Banks are worried that they might not be able to control microfinance institutions from charging high interest rates to borrowers. They should thus come up with a mechanism that would enable to put a check on the lending process of MFIs.
Banks have been directed by the finance ministry that MFIs whom they lend money should not lend at rates more than 24% to the final borrowers.
As a measure in accordance to the directive, some banks have put a clause while lending to MFIs which reads that they can't lend to borrowers at exorbitant rates. They have however not put a ceiling on the maximum amount at which MFIs can lend to customers.
"We will have to take an undertaking from MFIs that they will not charge more than 24%. But the better way of doing it would be RBI asking MFIs to disclose it on their balance sheet about the loan given above 24%," pointed out Corporation Bank CMD RN Pradeep.

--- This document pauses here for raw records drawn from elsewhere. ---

First-principles data

| compound | symmetry | case | theory | remark | result | expt. |
|---|---|---|---|---|---|---|
| BeCd$_{4}$Se$_{2}$Te$_{3}$ | Cm, No. 8 | +1% axial strain in the [001] direction | r2SCAN | - | a 22.68 angstrom; cell parameter along the b axis 4.352 angstrom; length of lattice vector c 6.295 angstrom; ρ$_{calc}$ 5.556 g/cm^3; average nearest-neighbor distance ⟨d$_{NN}$⟩ 2.575 angstrom; minimum distance from Cd to its nearest neighbors 2.665 angstrom | - |
| ordered ZnTe$_{0.25}$S$_{0.25}$Se$_{0.5}$ | P3m1, No. 156 | biaxial ε$_{∥}$ = +1%, (0001) plane | r2SCAN | - | strain component in the direction normal to (0001) -0.600 % | - |
| Ga3AlP3As | Amm2 | +1.2% uniaxial strain along [100] | GFN1-xTB (tight binding) | - | E$_{strain}$ 0.905 meV per atom; uniaxial stress σ (positive in tension) 1.076 GPa | - |
| HfW | Pm-3m | - | WC | doubtful: it includes the strain energy of another functional's geometry | ΔE relative to P4/mmm -162.0 meV per atom | - |
| ScInGa$_{2}$O$_{6}$ | R3, No. 146 | +1.5% equibiaxial strain in (0001), other strain components zero | PBEsol | doubtful | hole eff. mass (directional harmonic avg.) 2.028 mₑ | - |
| InAlS$_{3}$ | P6$_{3}$/mmc, No. 194 | +0.5% axial strain in the [11$\bar{2}$0] direction | SevenNet-l3i5 (machine-learned potential) | - | cell volume per atom 21 A^3/atom | - |
| TaNbO$_{5}$ | Pm, No. 6 | biaxial ε$_{∥}$ = +2%, (010) plane | PBE | - | average electron effective mass 0.78 mₑ | - |
| SnSi3 | R3m | +1.5% uniaxial strain along [0001] | PBEsol | - | E$_{strain}$ 2.292 meV per atom; uniaxial stress σ (positive in tension) 2.079 GPa | - |
| MnAu$_{2}$ | I4/mmm, No. 139 | pressurized to 15 GPa | LDA | - | net magnetization 1.3 μ_B/atom | MnAu2 (tetragonal, I4/mmm) at ambient pressure: saturation moment per atom 1.13 μB (in a saturating field, field-induced ferromagnetic state, fields up to 300 kOe, pulsed-field magnetization) |
| AlAg$_{3}$ | Pm$\bar{3}$m, No. 221 | - | PET-OMat-S (machine-learned potential) | without LO-TO splitting | highest-frequency Γ mode without LO–TO splitting 185 cm^-1 | - |
| NaCl-type calcium selenide | - | +2.4% axial strain along [111] at fixed cross-section | LDA | - | E$_{strain}$ 4.251 meV per atom; uniaxial stress σ (positive in tension) 2.282 GPa | - |
| AgLi3H8N4 | I-4 | +1.5% biaxial strain in the (001) plane | PBEsol | doubtful | hole eff. mass (directional harmonic avg.) 2.507 mₑ | - |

"How this can be translated in reality is not known. What happens if MFIs lend more than 24%?" asked a CMD of another bank on condition of anonymity. "Secondly, banks are not the only source of funds for MFIs. So, technically they can still continue to charge higher rates to the final borrowers," he added.
RIS Sidhu, chief general manager of Punjab National Bank said that the idea to put a cap of 24% as the maximum rate beyond which MFIs cannot lend is a very positive step. "One, it will make banks more conscious and active on the asset side of lending in rural India and secondly, as PSU banks become more active in rural space, competition will drive down rates," he said.